UPDATE: Queensland captain Liam Wright led the interstate banter this week and his appreciation of a narrative helped spur his side to a 32-26 win over the Waratahs.
After racing out to an early 19-7 lead, the Reds had their advantage whittled back by the Waratahs and with 15 minutes to go, scores were level.
A Taniela Tupou yellow card for a second late challenge on a kicker put Queensland a man down and clinging to hope.
Wright joked post-match that some of Tupou's teammates might have wanted to give him a clip around the ears but as they settled he reminded them of the bigger picture.
"We were just talking on the field, probably wanted to slap 'Nela' round a bit but it's one of those things and you've just got to move on," he said.
"We were just talking on the field, (saying) what a story. Last 10 minutes of a brutal game, guys were tired and busted but what a story (it would be) if we hold on with 14 men and come back to get the cup and our boys were bloody awesome."
A pivotal turnover to openside Fraser Mcreight gave Queensland the territory they needed and James O'Connor stepped up to slot the match-winning penalty, as well as another on the full-time buzzer.
Wright likened the intensity of the first Super Rugby AU match to that of State of Origin and that ferocity was reflected in a heated, bruising encounter at Suncorp Stadium.
"We know a lot of those guys and played with them through the grades and stuff and at higher levels but for that 80 minutes that was very physical, that was State of Origin type (intensity), that was a tough 80 minutes," he said.
"It was a bit of a grind, first game back for both teams and figuring things out but there was no love lost out there and at the end,everyone shook hands and be done with it.
"I really appreciate the way they play the game and I think that was a great showing for rugby becasue it was just a tough slog and at the end of the day, you're smiling at each other."
Reds coach Brad Thorn wasn't happy with the Tupou carding which came after the tighthead challenged two kicks late.
"I just think both of those, you put your arms up and just think if players go down for that then I think they're seriously injured, they go down, HIA," he said.
"That's my opinion because clearly they were fine.
"I don't want to make a big deal about that but...rugby's a tough game, I'm not a huge fan of that sort of stuff.
"You should be able to put pressure on a kicker and if you're arriving there just after the kick, you do have some contact sometimes."
Waratahs coach Rob Penney rued a mountain of penalties - NSW were on the wrong end of a 19-9 count - and unforced errors from his side.

## What is needed:
According to the rugby match report, who kicked the match-winning penalty for Queensland?

## Provided data:
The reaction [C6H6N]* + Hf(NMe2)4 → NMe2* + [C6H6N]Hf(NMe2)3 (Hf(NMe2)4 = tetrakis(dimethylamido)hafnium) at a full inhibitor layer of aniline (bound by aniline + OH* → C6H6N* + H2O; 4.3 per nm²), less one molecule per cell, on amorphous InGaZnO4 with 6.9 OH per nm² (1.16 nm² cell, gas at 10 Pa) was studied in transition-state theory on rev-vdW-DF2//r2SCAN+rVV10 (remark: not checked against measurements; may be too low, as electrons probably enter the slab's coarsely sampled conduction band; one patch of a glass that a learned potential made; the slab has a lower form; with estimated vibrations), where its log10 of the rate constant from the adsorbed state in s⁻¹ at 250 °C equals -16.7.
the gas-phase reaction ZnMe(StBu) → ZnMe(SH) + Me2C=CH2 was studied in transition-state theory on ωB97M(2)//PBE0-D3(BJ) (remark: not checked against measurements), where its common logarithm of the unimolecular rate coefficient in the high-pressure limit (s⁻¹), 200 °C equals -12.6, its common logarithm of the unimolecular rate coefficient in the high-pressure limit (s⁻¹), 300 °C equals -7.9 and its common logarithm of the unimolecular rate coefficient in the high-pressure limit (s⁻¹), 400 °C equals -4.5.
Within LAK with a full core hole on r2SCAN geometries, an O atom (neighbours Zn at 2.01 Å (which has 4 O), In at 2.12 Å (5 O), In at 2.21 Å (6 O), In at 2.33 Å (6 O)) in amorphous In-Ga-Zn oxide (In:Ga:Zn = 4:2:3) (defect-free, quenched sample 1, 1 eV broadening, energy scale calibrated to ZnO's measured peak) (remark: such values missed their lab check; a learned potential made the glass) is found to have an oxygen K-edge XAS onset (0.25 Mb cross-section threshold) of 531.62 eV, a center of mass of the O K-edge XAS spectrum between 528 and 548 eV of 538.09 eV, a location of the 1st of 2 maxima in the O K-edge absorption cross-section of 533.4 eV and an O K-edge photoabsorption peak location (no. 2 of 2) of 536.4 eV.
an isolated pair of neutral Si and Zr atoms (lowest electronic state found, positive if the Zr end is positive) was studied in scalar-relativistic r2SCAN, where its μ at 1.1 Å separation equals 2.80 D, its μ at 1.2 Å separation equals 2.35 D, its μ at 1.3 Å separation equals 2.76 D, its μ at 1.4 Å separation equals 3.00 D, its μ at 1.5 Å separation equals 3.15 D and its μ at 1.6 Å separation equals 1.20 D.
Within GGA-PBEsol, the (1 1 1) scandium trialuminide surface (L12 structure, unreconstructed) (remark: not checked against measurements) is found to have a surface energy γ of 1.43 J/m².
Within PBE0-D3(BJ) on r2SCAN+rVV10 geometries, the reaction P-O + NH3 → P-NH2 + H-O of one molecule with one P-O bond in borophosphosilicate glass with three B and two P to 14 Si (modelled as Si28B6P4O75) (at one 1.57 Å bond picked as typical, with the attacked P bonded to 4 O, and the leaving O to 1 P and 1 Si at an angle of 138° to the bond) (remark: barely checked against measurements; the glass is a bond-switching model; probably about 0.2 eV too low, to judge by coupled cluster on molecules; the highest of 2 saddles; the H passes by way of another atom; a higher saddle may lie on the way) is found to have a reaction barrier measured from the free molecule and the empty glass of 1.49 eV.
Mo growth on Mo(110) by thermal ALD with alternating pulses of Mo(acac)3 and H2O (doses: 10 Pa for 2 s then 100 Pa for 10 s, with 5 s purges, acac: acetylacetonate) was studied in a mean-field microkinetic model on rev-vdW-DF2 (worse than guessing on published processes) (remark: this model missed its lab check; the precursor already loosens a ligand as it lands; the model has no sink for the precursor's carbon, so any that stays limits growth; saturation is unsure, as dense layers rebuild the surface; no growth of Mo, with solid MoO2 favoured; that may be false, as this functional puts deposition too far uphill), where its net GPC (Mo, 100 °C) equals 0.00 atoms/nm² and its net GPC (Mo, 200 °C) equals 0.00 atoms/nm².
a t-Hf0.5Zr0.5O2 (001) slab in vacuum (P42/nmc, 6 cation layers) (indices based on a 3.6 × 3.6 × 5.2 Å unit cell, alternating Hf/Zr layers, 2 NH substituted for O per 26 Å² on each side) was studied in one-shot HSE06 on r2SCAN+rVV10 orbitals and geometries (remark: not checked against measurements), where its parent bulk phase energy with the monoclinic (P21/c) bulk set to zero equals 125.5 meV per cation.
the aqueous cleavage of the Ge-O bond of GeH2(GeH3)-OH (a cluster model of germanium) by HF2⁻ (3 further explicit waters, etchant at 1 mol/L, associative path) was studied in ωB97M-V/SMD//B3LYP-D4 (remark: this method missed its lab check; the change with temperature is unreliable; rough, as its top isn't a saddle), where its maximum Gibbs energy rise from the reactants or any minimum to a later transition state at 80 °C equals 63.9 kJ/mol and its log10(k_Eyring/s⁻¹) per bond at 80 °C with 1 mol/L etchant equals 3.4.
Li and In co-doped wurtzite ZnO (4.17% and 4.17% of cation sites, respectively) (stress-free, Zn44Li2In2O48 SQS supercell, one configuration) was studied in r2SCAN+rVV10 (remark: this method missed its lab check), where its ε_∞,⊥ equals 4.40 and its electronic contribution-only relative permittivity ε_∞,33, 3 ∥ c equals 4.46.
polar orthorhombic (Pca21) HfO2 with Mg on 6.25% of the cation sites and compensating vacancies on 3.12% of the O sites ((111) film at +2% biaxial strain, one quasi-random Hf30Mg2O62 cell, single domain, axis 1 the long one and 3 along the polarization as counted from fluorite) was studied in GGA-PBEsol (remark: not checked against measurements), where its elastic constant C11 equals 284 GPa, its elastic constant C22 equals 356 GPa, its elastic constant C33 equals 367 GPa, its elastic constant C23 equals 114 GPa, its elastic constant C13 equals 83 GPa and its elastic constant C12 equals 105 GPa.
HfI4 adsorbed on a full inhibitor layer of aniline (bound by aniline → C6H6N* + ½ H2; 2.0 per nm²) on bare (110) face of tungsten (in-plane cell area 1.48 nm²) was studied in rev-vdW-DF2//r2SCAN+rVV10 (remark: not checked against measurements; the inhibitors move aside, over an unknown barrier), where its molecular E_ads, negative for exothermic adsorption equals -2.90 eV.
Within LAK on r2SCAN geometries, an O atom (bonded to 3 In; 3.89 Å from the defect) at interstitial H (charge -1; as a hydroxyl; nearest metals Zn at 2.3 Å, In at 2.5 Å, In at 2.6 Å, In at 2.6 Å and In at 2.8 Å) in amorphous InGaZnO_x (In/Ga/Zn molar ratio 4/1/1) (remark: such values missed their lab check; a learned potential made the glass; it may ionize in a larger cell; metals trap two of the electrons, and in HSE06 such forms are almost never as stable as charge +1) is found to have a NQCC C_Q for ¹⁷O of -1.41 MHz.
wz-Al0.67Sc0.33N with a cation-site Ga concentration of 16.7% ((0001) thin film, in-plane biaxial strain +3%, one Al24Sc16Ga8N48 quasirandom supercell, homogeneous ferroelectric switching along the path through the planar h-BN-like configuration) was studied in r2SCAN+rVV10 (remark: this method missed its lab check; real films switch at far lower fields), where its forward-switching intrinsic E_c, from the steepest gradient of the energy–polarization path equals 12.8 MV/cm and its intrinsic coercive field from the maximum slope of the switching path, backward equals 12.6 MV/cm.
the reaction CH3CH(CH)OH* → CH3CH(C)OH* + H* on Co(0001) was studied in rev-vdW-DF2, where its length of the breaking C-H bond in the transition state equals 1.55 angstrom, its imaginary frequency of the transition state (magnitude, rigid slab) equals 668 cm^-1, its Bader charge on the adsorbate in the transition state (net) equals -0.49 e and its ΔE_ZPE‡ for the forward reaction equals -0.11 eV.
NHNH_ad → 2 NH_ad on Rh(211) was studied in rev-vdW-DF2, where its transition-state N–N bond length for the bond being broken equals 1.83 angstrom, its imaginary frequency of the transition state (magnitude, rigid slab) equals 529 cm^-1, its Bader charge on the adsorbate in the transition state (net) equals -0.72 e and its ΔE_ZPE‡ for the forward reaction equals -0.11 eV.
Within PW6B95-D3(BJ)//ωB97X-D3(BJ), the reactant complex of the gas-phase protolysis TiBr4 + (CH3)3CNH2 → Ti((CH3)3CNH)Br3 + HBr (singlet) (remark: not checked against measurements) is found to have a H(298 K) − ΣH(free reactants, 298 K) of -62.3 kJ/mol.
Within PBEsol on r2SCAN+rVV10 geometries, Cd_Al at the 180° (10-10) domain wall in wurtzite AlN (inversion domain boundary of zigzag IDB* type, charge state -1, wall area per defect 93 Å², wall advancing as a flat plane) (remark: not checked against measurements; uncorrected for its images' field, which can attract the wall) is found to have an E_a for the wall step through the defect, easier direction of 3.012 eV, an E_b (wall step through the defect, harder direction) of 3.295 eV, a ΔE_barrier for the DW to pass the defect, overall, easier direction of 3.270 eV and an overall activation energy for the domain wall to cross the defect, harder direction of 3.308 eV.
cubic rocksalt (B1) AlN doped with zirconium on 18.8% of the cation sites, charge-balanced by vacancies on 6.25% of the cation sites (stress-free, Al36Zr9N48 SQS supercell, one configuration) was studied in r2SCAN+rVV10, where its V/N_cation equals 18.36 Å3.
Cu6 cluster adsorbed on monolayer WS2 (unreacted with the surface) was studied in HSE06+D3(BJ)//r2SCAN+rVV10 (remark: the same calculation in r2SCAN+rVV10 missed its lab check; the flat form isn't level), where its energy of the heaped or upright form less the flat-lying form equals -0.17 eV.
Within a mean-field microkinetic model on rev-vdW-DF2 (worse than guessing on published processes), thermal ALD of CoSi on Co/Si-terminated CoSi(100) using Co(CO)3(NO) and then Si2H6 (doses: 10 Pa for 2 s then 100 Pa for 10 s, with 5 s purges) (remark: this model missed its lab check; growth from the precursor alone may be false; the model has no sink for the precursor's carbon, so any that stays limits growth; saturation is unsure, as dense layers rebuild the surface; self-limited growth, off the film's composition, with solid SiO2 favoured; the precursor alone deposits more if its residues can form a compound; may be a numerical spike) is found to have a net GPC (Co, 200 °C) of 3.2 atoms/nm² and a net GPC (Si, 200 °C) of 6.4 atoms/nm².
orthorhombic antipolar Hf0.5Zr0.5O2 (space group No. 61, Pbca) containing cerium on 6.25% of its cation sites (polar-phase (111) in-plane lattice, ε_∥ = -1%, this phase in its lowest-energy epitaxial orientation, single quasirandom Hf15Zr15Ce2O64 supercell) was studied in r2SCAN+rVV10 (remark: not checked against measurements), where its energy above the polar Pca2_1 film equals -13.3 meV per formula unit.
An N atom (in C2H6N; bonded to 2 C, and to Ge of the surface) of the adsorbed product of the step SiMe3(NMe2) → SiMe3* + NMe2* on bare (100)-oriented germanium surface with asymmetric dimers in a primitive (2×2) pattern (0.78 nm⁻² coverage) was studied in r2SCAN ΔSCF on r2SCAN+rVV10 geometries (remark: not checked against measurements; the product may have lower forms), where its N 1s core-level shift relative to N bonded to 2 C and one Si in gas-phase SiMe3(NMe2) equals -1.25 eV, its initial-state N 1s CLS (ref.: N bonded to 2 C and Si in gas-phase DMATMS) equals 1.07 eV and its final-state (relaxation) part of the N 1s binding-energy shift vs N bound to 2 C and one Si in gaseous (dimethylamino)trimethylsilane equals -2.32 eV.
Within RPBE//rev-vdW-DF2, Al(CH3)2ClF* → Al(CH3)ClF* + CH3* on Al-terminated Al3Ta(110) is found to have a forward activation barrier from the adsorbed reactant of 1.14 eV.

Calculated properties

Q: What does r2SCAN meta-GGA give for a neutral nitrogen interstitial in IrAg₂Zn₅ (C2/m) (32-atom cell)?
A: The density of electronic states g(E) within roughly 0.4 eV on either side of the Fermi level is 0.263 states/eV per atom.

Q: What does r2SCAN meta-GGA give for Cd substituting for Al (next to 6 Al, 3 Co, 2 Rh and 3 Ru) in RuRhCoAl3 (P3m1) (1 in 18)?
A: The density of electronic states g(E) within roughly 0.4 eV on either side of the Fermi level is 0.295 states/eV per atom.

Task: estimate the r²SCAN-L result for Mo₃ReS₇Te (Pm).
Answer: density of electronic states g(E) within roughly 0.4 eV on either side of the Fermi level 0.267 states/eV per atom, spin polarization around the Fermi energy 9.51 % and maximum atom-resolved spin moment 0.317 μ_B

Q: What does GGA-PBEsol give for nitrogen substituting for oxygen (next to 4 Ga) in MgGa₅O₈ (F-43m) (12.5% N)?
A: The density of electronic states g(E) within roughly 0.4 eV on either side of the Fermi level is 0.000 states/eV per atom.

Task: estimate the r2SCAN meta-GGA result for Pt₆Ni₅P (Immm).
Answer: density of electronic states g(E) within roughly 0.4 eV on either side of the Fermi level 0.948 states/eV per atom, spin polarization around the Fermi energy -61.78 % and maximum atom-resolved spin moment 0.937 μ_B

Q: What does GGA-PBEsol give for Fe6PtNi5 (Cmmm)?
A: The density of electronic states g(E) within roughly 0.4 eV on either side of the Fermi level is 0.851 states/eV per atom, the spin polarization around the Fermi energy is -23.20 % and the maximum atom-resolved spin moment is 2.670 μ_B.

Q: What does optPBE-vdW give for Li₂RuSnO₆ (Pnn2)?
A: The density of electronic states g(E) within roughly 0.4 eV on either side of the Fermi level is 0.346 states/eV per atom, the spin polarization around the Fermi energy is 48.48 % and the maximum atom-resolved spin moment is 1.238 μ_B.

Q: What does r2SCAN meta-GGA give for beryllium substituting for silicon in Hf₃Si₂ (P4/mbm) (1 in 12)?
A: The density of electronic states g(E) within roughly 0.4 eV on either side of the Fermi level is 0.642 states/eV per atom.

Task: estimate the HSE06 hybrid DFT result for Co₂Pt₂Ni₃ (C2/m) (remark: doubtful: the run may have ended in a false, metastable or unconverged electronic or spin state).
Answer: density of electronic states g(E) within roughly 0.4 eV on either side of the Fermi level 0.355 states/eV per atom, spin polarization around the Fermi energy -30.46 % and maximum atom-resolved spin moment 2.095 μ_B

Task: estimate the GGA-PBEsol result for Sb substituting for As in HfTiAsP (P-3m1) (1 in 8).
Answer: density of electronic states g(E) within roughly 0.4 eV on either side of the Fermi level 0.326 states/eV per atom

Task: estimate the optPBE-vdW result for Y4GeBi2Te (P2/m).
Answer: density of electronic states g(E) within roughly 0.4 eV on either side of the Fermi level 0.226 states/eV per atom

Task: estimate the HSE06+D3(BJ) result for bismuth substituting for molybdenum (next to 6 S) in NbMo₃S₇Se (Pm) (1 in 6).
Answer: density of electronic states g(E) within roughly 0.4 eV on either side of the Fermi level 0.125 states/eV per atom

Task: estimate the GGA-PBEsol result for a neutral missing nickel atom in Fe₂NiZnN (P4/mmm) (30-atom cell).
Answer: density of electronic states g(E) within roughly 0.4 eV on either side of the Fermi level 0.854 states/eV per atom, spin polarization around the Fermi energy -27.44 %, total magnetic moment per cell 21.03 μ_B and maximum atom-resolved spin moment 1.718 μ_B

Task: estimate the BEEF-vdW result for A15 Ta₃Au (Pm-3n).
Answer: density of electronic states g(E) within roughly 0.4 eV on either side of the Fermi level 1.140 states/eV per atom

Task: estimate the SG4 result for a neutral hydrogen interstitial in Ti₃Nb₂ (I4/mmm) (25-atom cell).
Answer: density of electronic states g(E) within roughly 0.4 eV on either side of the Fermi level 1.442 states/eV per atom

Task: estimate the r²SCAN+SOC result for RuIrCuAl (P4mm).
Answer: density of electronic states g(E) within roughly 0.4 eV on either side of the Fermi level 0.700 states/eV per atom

## Task solution:
James O'Connor